What did you and Dave [Sitek] talk about doing with the album, sound-wise?
“We didn’t really have a lot of preconceived notions about how we wanted it to sound. I came in with a bunch of demos before the demos, and my style of recording is that I don’t really know what I’m doing; I have a lot of weird noisemakers, I pretend that I can play trumpet when I’m alone, and I try to create these strange little worlds filled with sound. That idea leant itself to the broader canvas of this album, and so wanted to create this really full-sounding album with lots of strange sounds, tiny details, and proper horns and strings.”

How did it feel being let loose in the Sitek laboratory?
“He has so many instruments it’s crazy. We played as much of the record as we could with just the two of us. I played all the piano and the organ and the guitar on the record, but there were certain things we couldn’t do on our own: the live drums, the saxophones and clarinets, the strings. When we started bringing in other musicians, that’s when it started to take on more of a shape. Which was a very dreamy, ambient, chiaroscuro feeling.”

So, what does the title The Magician’s Private Library mean to you? Why that string of words together?
“It’s actually something that an uncle of mine once said. I played Dark Side of the Moon to him because he’d never heard it before, and when I asked if he liked it he said it sounded ‘like the magician’s private library’. That was just a really beautiful image in my head: again, this secret place, this place that you can escape to. I held onto that title for about four years, just keeping it as my little secret. When we finished this record, I knew that it was the perfect title. I’ve always felt like Dave was a wizard, anyway, with the way that he conjures sound. I actually feel like, sometimes, this private library is the place I go to make music; this special space I can go in to be alone, to be in tune with my ideas.”

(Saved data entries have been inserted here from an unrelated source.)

Compound  Space group  System  Functional  Result
Co9B2Ge4  I-42m  neutral B interstitial, 30-atom cell  DFT (r2SCAN)  electronic density of states near the Fermi level (within about 0.4 eV) 0.426 states/eV per atom; spin polarization near E_F -20.50 %; M_tot per cell 14.27 μ_B; maximum spin magnetic moment on a single atom 1.076 μ_B
TaIrSi  Pnma  -  mBEEF  electronic density of states near the Fermi level (within about 0.4 eV) 0.291 states/eV per atom
tetragonal Bi2Ga2Sn  I4/mmm, no. 139  substitutional In on the Sn site, 1 out of 5  DFT (LDA)  electronic density of states near the Fermi level (within about 0.4 eV) 0.526 states/eV per atom
rhombohedral C5Ti4Zr2  R-3m, no. 166  neutral Zr-on-Ti antisite defect (site 1 of 2), cell size N_atoms = 33  DFT-PBEsol  electronic density of states near the Fermi level (within about 0.4 eV) 0.459 states/eV per atom
Ti3Mo4RuN8  Cm  neutral Mo vacancy (site 3 of 4), 32-atom cell  AM05  electronic density of states near the Fermi level (within about 0.4 eV) 0.374 states/eV per atom
trigonal AlPd3Sc2  P-3m1, no. 164  neutral Al-on-Pd antisite defect (next to 1 Al, 6 Pd and 7 Sc), cell size N_atoms = 48  vdW-DF3-opt2  electronic density of states near the Fermi level (within about 0.4 eV) 0.557 states/eV per atom
monoclinic Ag5Cu2  C2/m, no. 12  neutral Cu vacancy defect, cell size N_atoms = 35  GAM  electronic density of states near the Fermi level (within about 0.4 eV) 0.279 states/eV per atom
cubic AuSn3Ta12  Fm-3, no. 202  -  DFT (r2SCAN)  electronic density of states near the Fermi level (within about 0.4 eV) 0.990 states/eV per atom; formation energy referenced to the Pm-3n phases of Ta3Sn and Ta3Au 19.80 meV/atom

Simulation summary

Au2Cu4Co2Ru (Immm) was studied in PBEsol (remark: doubtful: the cell and its end members may not have kept one structure), where its energy of mixing from RuCu4Au4 and RuCo4Cu4 in the I4/mmm structure equals 64.73 meV/atom.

Mg₂Cd₃S₃Se₂ [Imm2]
functional: MACE-MPA-0 (machine-learned potential)
formation energy from the elements: -0.93 eV per atom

According to r²SCAN, NaCr3O8 (C2/m) has a density of 3.25 g/cm^3 and a cohesive energy per atom of 4.88 eV per atom.
According to r²SCAN+U, Nb2MnSr3O9 (P321) has a density of 5.42 g/cm^3 and an E_hull (compound itself excluded from the hull) of -21 meV/atom.
According to GGA-PBE, CsScCr2S5 (C2/m) has a density of 3.83 g/cm^3, an E_hull (compound itself excluded from the hull) of 15 meV/atom and a cohesive energy per atom of 4.32 eV per atom.
Measurements on ZrSiO4 (I41/amd) find a density of 4.6 g/cm³ (zircon, natural zircon sand grains). At the r²SCAN+rVV10 level, zircon-type ZrSiO4 shows a density of 4.66 g/cm^3, an E_hull (compound itself excluded from the hull) of -51 meV/atom and a cohesive energy per atom of 7.18 eV per atom.
At the r²SCAN+rVV10 level, ScTl2NaBr6 (Fm-3m) shows a density of 5.09 g/cm^3, an E_hull (compound itself excluded from the hull) of 43 meV/atom and a cohesive energy per atom of 3.39 eV per atom.
At the r²SCAN level, IrRhFe (Cmcm) shows a density of 14.37 g/cm^3, a cohesive energy per atom of 5.84 eV per atom and a DOS at EF of 0.786 per eV per atom.
At the r²SCAN+rVV10 level, Au2KCsCl6 (I-4m2) shows a density of 4.57 g/cm^3, an E_hull (compound itself excluded from the hull) of 20 meV/atom and a cohesive energy per atom of 2.98 eV per atom.
According to r²SCAN, Ta9InO24 (C2/c) has a density of 8.29 g/cm^3, an E_hull (compound itself excluded from the hull) of 34 meV/atom and a cohesive energy per atom of 7.16 eV per atom.
According to r²SCAN+rVV10, KFe2F6 (C2/m) has a density of 3.23 g/cm^3, an E_hull (compound itself excluded from the hull) of 4 meV/atom and a cohesive energy per atom of 4.48 eV per atom.
At the r²SCAN level, Ba2FeMoO6 (Cmcm) shows a density of 6.59 g/cm^3, an E_hull (compound itself excluded from the hull) of 19 meV/atom, a cohesive energy per atom of 5.70 eV per atom and a DOS at EF of 0.22 per eV per atom.
Experiment gives NbN (Fm-3m) a density of 8.47 g/cm³ (fcc) and a cohesive energy of 7.49 eV per atom (NaCl type). According to r²SCAN, niobium(III) nitride (Fm-3m) has a density of 8.27 g/cm^3, an E_hull (compound itself excluded from the hull) of 225 meV/atom, a cohesive energy per atom of 6.72 eV per atom and a DOS at EF of 0.43 per eV per atom.
Experimentally, RuAs2 (Pnnm) has a density of 8.364 g/cm³ (loellingite, 298 K). According to r²SCAN, marcasite-type ruthenium diarsenide (Pnnm) has a density of 8.24 g/cm^3, an E_hull (compound itself excluded from the hull) of -139 meV/atom and a cohesive energy per atom of 4.46 eV per atom.
According to r²SCAN+U+rVV10, Fe2K3Cl9 (C2) has a density of 2.64 g/cm^3.
According to r²SCAN, ZrYF7 (P21/m) has a density of 3.71 g/cm^3, an E_hull (compound itself excluded from the hull) of 19 meV/atom and a cohesive energy per atom of 6.00 eV per atom.
According to r²SCAN, MgTl2F4 (I4/mmm) has a density of 7.40 g/cm^3, an E_hull (compound itself excluded from the hull) of -6 meV/atom and a cohesive energy per atom of 4.08 eV per atom.
According to rev-vdW-DF2, SO2Cl2 (P2/c) has a density of 2.04 g/cm^3 and an E_hull (compound itself excluded from the hull) of 94 meV/atom.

Computed values

(110) TiRu3RhAl3 surface (P4mm), 4.2 Å thick by DFT-HSE06 => E_vac − E_F 4.68 eV
TaMoSe3Te, sheet by DFT-HSE06 => conduction band minimum below the vacuum level 5.04 eV
Mo4Co3 (P6/mmm) by r2SCAN+rVV10 => ΔH_f 0.13 eV per atom
InSbSe3, neutral antimony-site vacancy (VSb) in a sheet, supercell of 20 atoms by DFT-r2SCAN (remark: doubtful) => E_vac − E_F 5.77 eV
HfPtGe (Pnma), (001) surface, 7.6 Å film by WC => calculated E_gap 0.00 eV
Y8GeTe3Se3 (R-3m), I substituting for Te, 1 in 6 by optPBE-vdW => N(E) within ~0.4 eV of E_F 0.475 states/eV per atom
Nb2W2Mo3 (C2/m) by DFT-r2SCAN => shortest interatomic contact 2.728 Å
(111) ordered Mg2Si0.25Sn0.75 surface (Pm-3m), 11.5 Å thick by DFT-HSE06 => conduction band minimum below the vacuum level 2.90 eV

DFT results

crystal, space group, observed, theory, result
K2CoPdF6, P4/mmm, -, r²SCAN+U, mass per unit volume 4.10 g/cm3; formation energy ΔEcp relative to the most competing phases 9 meV atom⁻¹
Co3H, P6322, -, r2SCAN, formation energy from the elements 0.06 eV atom⁻¹
tetragonal thallium indium selenide, -, volume = 27.90 Å³/atom (diffraction), PBE, atomic volume 29.8 Å³ per atom
SrCaGe, Pnma, volume = 30.77 Å³/atom (diffraction), PBE, atomic volume 31.0 Å³ per atom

Is it a difficult space to reach?
“Yeah, yeah, definitely. It’s hard when you’re on the road, and you’re always surrounded by people. And even living in New York, living in an apartment building, sometimes you’re aware that you can be heard through the walls, or out in the hall. That makes it really hard for me to just let go, to really sing from my heart in an unreserved, open fashion. I have to really find time to be by myself, and to get into the right headspace to create.”